$k$-means clustering: An example implementation in Python 3 using numpy and matplotlib.

The $k$-means algorithm is an unsupervised learning method for identifying clusters within a dataset. The $k$ represents the number of clusters to be identified, which is specified by the user before starting the algorithm.

The algorithm goes like this:

  • Initialize the $k$ cluster centroids.
  • Repeat:
    1. Cluster assignment: Assign each data point to the nearest cluster centroid.
    2. Cluster updating: For each cluster centroid, average the locations of it's corresponding points and re-assign the centroid to that location.

The last two steps are repeated until stopping criteria are met such as a maximum number of iterations or the centroid velocity drops below a threshold. The results of the algorithm can be highly dependent on the cluster initialization step, especially when there are a large number of clusters and data points. Performance be improved in a few different ways such as running it multiple times and averaging the results or using different initalization methods such as $k$-means plus plus. Here, we will initialize the $k$ cluster centroids by selecting $k$ random data points.

Mathematically, the cluster assignment step can be written as:

$c^{(i)} = argmin_{k} \left\lVert x^{(i)} - \mu_k\right\rVert^2$

where $c^{(i)}$ is the centroid closest to sample $x^{(i)}$ and $\mu_k$ represents the $k$-th centroid.

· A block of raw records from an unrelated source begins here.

Calculated properties

r2SCAN shifted to the HSE06 gap predicts that K6H5Cl (C2/m) has a refractive index n (λ → ∞) of 1.57, an ε$_{∞}$ of 2.45, a real refractive index (589 nm) of 1.60, a Δn (long-wavelength limit) of 0.001, a birefringence value (Δn) at λ = 589 nm of 0.001 and a constringence of 21.

r2SCAN+rVV10 shifted to the HSE06 gap predicts that needle-like SrHfSe$_{3}$ has a refractive index n (λ → ∞) of 2.92, an ε$_{∞}$ of 8.52, a real refractive index (589 nm) of 3.75, a Δn (long-wavelength limit) of 0.077, a birefringence value (Δn) at λ = 589 nm of 0.155 and a direct absorption onset at α = 1 μm⁻¹ of 1.84 eV.

r2SCAN+U shifted to the HSE06 gap predicts that ZnNi$_{2}$AsO$_{6}$ (P1, triclinic) has a refractive index n (λ → ∞) of 2.33, an ε$_{∞}$ of 5.45, a real refractive index (589 nm) of 2.80, a Δn (long-wavelength limit) of 0.429, a birefringence value (Δn) at λ = 589 nm of 0.975 and a direct absorption onset at α = 1 μm⁻¹ of 2.19 eV.

r2SCAN shifted to the HSE06 gap predicts that BeAm$_{2}$Si$_{2}$O$_{7}$ (P$\bar{4}$2$_{1}$m, tetragonal) has a refractive index n (λ → ∞) of 2.01, an ε$_{∞}$ of 4.03, a real refractive index (589 nm) of 2.17, a Δn (long-wavelength limit) of 0.081, a birefringence value (Δn) at λ = 589 nm of 0.180 and a direct absorption onset at α = 1 μm⁻¹ of 1.84 eV.

r2SCAN shifted to the HSE06 gap + SOC predicts that matlockite-type CaIF (P4/nmm) has a refractive index n (λ → ∞) of 1.91, an ε$_{∞}$ of 3.63, a real refractive index (589 nm) of 1.95, a Δn (long-wavelength limit) of 0.092, a birefringence value (Δn) at λ = 589 nm of 0.105 and a constringence of 28.

r2SCAN+rVV10 shifted to the HSE06 gap predicts that SiSeS (P2$_{1}$/c, monoclinic) has a refractive index n (λ → ∞) of 2.27, an ε$_{∞}$ of 5.14, a real refractive index (589 nm) of 2.36, a Δn (long-wavelength limit) of 0.199, a birefringence value (Δn) at λ = 589 nm of 0.237 and a constringence of 19.

r2SCAN+rVV10 shifted to the HSE06 gap gives GeSCl2 (Pnna) a refractive index n (λ → ∞) of 1.91, an ε$_{∞}$ of 3.63, a real refractive index (589 nm) of 1.95, a Δn (long-wavelength limit) of 0.042, a birefringence value (Δn) at λ = 589 nm of 0.046 and a constringence of 28.

r2SCAN shifted to the HSE06 gap gives strontium copper indium phosphide (SrCuInP2) (C2/m) a refractive index n (λ → ∞) of 3.06, an ε$_{∞}$ of 9.37, a real refractive index (589 nm) of 3.42, a Δn (long-wavelength limit) of 0.398, a birefringence value (Δn) at λ = 589 nm of 0.257 and a direct absorption onset at α = 1 μm⁻¹ of 1.24 eV.

r2SCAN+rVV10 shifted to the HSE06 gap gives TlTaSBr$_{4}$ (C2, monoclinic) a refractive index n (λ → ∞) of 2.32, an ε$_{∞}$ of 5.40, a real refractive index (589 nm) of 2.49, a Δn (long-wavelength limit) of 0.192, a birefringence value (Δn) at λ = 589 nm of 0.237 and a constringence of 9.8.

r2SCAN+rVV10 shifted to the HSE06 gap predicts that Ca$_{2}$GaSbSe$_{5}$ (Cmc2$_{1}$, orthorhombic) has a refractive index n (λ → ∞) of 2.99, an ε$_{∞}$ of 8.93, a real refractive index (589 nm) of 3.55, a Δn (long-wavelength limit) of 0.120, a birefringence value (Δn) at λ = 589 nm of 0.239 and a direct absorption onset at α = 1 μm⁻¹ of 2.07 eV.

r2SCAN+rVV10 shifted to the HSE06 gap gives PuBr$_{2}$Cl$_{6}$ (C2/c, monoclinic) a refractive index n (λ → ∞) of 2.01, an ε$_{∞}$ of 4.03, a real refractive index (589 nm) of 2.17, a Δn (long-wavelength limit) of 0.441, a birefringence value (Δn) at λ = 589 nm of 0.560 and a direct absorption onset at α = 1 μm⁻¹ of 2.03 eV.

r2SCAN+U shifted to the HSE06 gap gives rubidium uranium fluoride (Rb3UF8) (I4/mmm) a refractive index n (λ → ∞) of 1.49, an ε$_{∞}$ of 2.23, a real refractive index (589 nm) of 1.51, a Δn (long-wavelength limit) of 0.009, a birefringence value (Δn) at λ = 589 nm of 0.010 and a constringence of 54.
CsMoO2(NO3)3 in C2, No. 5 was studied in r²SCAN shifted to the HSE06 gap, where its index of refraction at 589 nm along a principal axis tilted 51° from a equals 1.72, its b-axis refractive index at 589 nm equals 1.73 and its index of refraction at 589 nm for light polarized 27° from the c-axis equals 1.76.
Simulation summary

At the r²SCAN level, Ru in an interstitial position in indium aluminum nitride (InAl₇N₈) (space group Cm) (an ordered alloy) (remark: this charge state isn't settled) shows a shortest Ru–N bond length, q = +3 of 2.07 Å, a shortest Ru–N bond length, q = +2 of 2.18 Å, a shortest Ru–N bond length, q = +1 of 2.23 Å, a shortest Ru–N bond length, q = -1 of 2.05 Å and a shortest Ru–N bond length, q = -2 of 2.08 Å.
At the DD-RSH-CAM level, Ru at the B position in c-BN shows a shortest Ru–N bond length, q = -1 of 1.87 Å, a Ru off-site displacement, q = -1 of 0.05 Å, a shortest Ru–N bond length, q = -2 of 1.91 Å and a Ru off-site displacement, q = -2 of 0.01 Å.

Similarly, the cluster update step can be written as:

$\mu_k = \frac{1}{n}[x^{(k_1)}+x^{(k_2)}+...+x^{(k_n)}]$

where, again $\mu_k$ represents the $k$-th centroid and $x^{(k_n)}$ are the training examples assigned to that centroid.

First, some imports.

In [1]:
import numpy as np
np.random.seed(0)
import matplotlib.pyplot as plt
%matplotlib inline
%config InlineBackend.figure_format = 'retina'

from sklearn.datasets import make_blobs

Next we'll define some functions based on steps in the K-means algorithm.

In [2]:
def initialize_clusters(points, k):
    """Initializes clusters as k randomly selected points from points."""
    return points[np.random.randint(points.shape[0], size=k)]
    
# Function for calculating the distance between centroids
def get_distances(centroid, points):
    """Returns the distance the centroid is from each data point in points."""
    return np.linalg.norm(points - centroid, axis=1)

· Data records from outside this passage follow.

We ran AM05 on CsCl-type MnNi and found that its computed E$_{g}$ is 0.00 eV. Experiment gives MnNi (L1_0, P4/mmm) a band gap of 0 eV (a metal, no gap). We ran PET-OMat-S (machine-learned potential) on Ti$_{2}$Ru$_{2}$CN in No. 6 (remark: without LO-TO splitting) and found that its highest optical phonon frequency at Γ is 659 cm^-1. We ran r2SCAN-L on Pb$_{2}$Cu$_{2}$ScCa in No. 164 and found that its average DOS within approximately ±0.2 eV of the Fermi level is 0.439 states/eV per atom. When InSc$_{2}$Sb in No. 166 is calculated with HSE06, the incompressibility is 61 GPa. When KSe$_{4}$S$_{4}$ in No. 82 is calculated with HSE06, the volume is 34.0 Å³/atom. When KRbZnSe2 in Ima2 is calculated with HSE06, the formation energy is -1.16 eV per atom. When InSr$_{2}$NaI$_{4}$Br$_{2}$ in No. 1 is calculated with GGA-PBEsol, the computed E$_{g}$ is 3.11 eV. When RuCaSi$_{2}$ in No. 123 is calculated with GGA-PBEsol, the average DOS within approximately ±0.2 eV of the Fermi level is 0.658 states/eV per atom, the average electron speed at the Fermi level is 3.160 10⁵ m/s, the Hill shear modulus is 62.93 GPa, the Young's modulus E in the Hill approximation is 160.0 GPa, the C$_{11}$ is 194.0 GPa and the C$_{12}$ is 56.51 GPa. We ran PET-MAD-S 1.6 (machine-learned potential) on ordered In$_{0.75}$Ga$_{0.25}$Bi in No. 215 and found that its volume is 36.8 Å³/atom. When Ga$_{4}$CuAu in No. 123 is calculated with LAK, the formation energy is -0.12 eV per atom. We ran HISS on 1T-PdSe2 in P-3m1 (remark: without LO-TO splitting) and found that its highest optical phonon frequency at Γ is 266 cm^-1. In the lab, PdSe2 (orthorhombic puckered pentagonal layered, Pbca) shows a highest zone-centre phonon of 271.5 cm⁻¹ (300 K, Raman). When Al$_{4}$CuPtZr$_{2}$ in No. 38 is calculated with r²SCAN, the formation energy is -0.72 eV per atom. When Cs3RbCa4As2Sb2 in I4mm is calculated with vdW-DF2, the effective mass of electrons is 0.21 mₑ. We ran GGA-PBEsol on Sr$_{2}$GeS$_{4}$ in No. 11 and found that its volume is 24.4 Å³/atom. When GaAgRbF$_{5}$ in No. 47 (using the RbKGaF$_{5}$ cell parameters) is calculated with HSE06+BSE, the binding energy E$_{bind}$ of the lowest momentum-direct exciton is 2.982 eV. We ran r2SCAN+rVV10 on CrSe$_{2}$ in No. 166 and found that its magnetic moment per atom is 0.76 μB per atom. We ran GGA-PBEsol on IrKF$_{6}$ in No. 166 and found that its incompressibility is 17 GPa. We ran MS-PBEl on VTa$_{2}$CN$_{2}$ in No. 6 and found that its average DOS within approximately ±0.2 eV of the Fermi level is 0.273 states/eV per atom. We ran r²SCAN on CaTiV2O8 in I-4m2 (on the lattice of CaZrV2O8) and found that its average nearest-neighbor distance is 1.809 Å and its mean Ti-site bond distance (CN = 8) is 2.196 Å. We ran LDA on Al$_{3}$PSb$_{2}$ in No. 156 and found that its formation energy is -0.27 eV per atom. We ran PET-OMAD-S (machine-learned potential) on ordered In$_{0.25}$Al$_{0.75}$P$_{0.5}$Sb$_{0.25}$As$_{0.25}$ in No. 8 and found that its formation energy is -0.31 eV per atom. When HgSb$_{2}$Se$_{2}$Cl$_{2}$ in No. 12 is calculated with optB88-vdW, the formation energy is -0.62 eV per atom. When AgCsS in No. 194 is calculated with GGA-PBEsol, the effective mass of electrons is 0.10 mₑ. When ordered In$_{0.5}$Al$_{0.5}$O in No. 194 is calculated with vdW-DF2, the Hill shear modulus is 68.90 GPa, the Young's modulus E in the Hill approximation is 170.7 GPa, the C$_{11}$ is 225.8 GPa, the C$_{12}$ is 80.89 GPa, the C$_{13}$ is 9.84 GPa and the C$_{33}$ is 329.0 GPa.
Computed values

* Br2 Se2 Zr1 [P-1, #2]: r2SCAN+D3(BJ) (remark: doubtful) electron effective mass 2.13 electron masses
* Rb5CuBi2 [R-3m]: r2SCAN meta-GGA electron effective mass 0.16 electron masses
* ordered Na0.5Li0.5S [I-4m2, #119]: HSE06 hybrid DFT electron effective mass 0.55 electron masses
* ScPS4 (scandium thiophosphate) [P-1, #2], two-dimensional structure, layer number N = 1: rVV10 electron effective mass 1.16 electron masses
* Mg1 S1 Se3 Te2 Zn5 [Pm, #6]: DFT (PBEsol) electron effective mass 0.12 electron masses
* strontium calcium ruthenium hydride (SrCaRuH6) [F-43m, #216]: WC electron effective mass 0.68 electron masses
* Cd1 Cl2 S1 Sn1 [Cmcm, #63]: rVV10 electron effective mass 0.44 electron masses
* NiCl2 (nickelous chloride) [P63mc, #186], two-dimensional structure, 3L: r2SCAN+rVV10 (remark: doubtful) electron effective mass 1.30 electron masses
* BaAl2O4 (barium aluminum oxide) [P21/m, #11]: mBJ (remark: doubtful) electron effective mass 2.06 electron masses
* Al1 As3 Sc4 Se3 [Pmm2, #25]: rMS-RPBEl electron effective mass 1.36 electron masses
* TiS3 (titanium trisulphide) [Cmcm, #63], two-dimensional structure, layer number N = 1: r2SCAN+D3(BJ) electron effective mass 0.62 electron masses
* As2 O1 Se2 [C2/m, #12]: HSE06+D3 electron effective mass 0.42 electron masses
* Ba2 Br2 C1 N2 [C2/m, #12]: HSE06 hybrid DFT electron effective mass 0.43 electron masses
* Al1 As2 B3 N1 P1 [Amm2, #38]: HSE06 hybrid DFT electron effective mass 0.32 electron masses
* Cu4 La3 O4 S2 Sb1 Se2 [I4mm, #107]: r2SCAN meta-GGA electron effective mass 0.67 electron masses
* ordered TiMnCoSn0.75Ge0.25 [P-43m, #215]: r2SCAN meta-GGA (remark: doubtful: the gap is so narrow that the bands may be inverted) electron effective mass 2.18 electron masses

Simulation summary

| Crystal | Symmetry | System | Functional | Result |
|---|---|---|---|---|
| Mo₂SeS₃ | - | sheet, under an in-plane biaxial strain of -0.8% | Stillinger-Weber (force field) | E(ε) − E(0) 1.547 meV per atom; mean in-plane stress (σxx + σyy)/2 (negative in compression) -1.089 N/m |
| ZnCdTe2 | P3m1 | -1.5% uniaxial strain along [11-20] | bond-order (force field) | cell volume per atom 31 Å3/atom |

DFT results

tetragonal Pt2Si by rev-vdW-DF2 -> shortest Pt-Pt distance 2.797 Å, shortest Pt-Si distance 2.483 Å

Here we'll generate some data using scikit-learn's make_blobs function. For this example we'll generate a dataset with three clusters. Using this function will give us access to the actual class labels for each group so we can assess accuracy later if we would like to. Normally when using K-means, you won't know the cluster assignments or the number of clusters in the dataset!

In [3]:
# Generate dataset
X, y = make_blobs(centers=3, n_samples=500, random_state=1)

# Visualize
fig, ax = plt.subplots(figsize=(4,4))
ax.scatter(X[:,0], X[:,1], alpha=0.5)
ax.set_xlabel('$x_1$')
ax.set_ylabel('$x_2$');

Now let's implement K-means using k = 3.

In [4]:
k = 3
maxiter = 50

# Initialize our centroids by picking random data points
centroids = initialize_clusters(X, k)

# Initialize the vectors in which we will store the
# assigned classes of each data point and the
# calculated distances from each centroid
classes = np.zeros(X.shape[0], dtype=np.float64)
distances = np.zeros([X.shape[0], k], dtype=np.float64)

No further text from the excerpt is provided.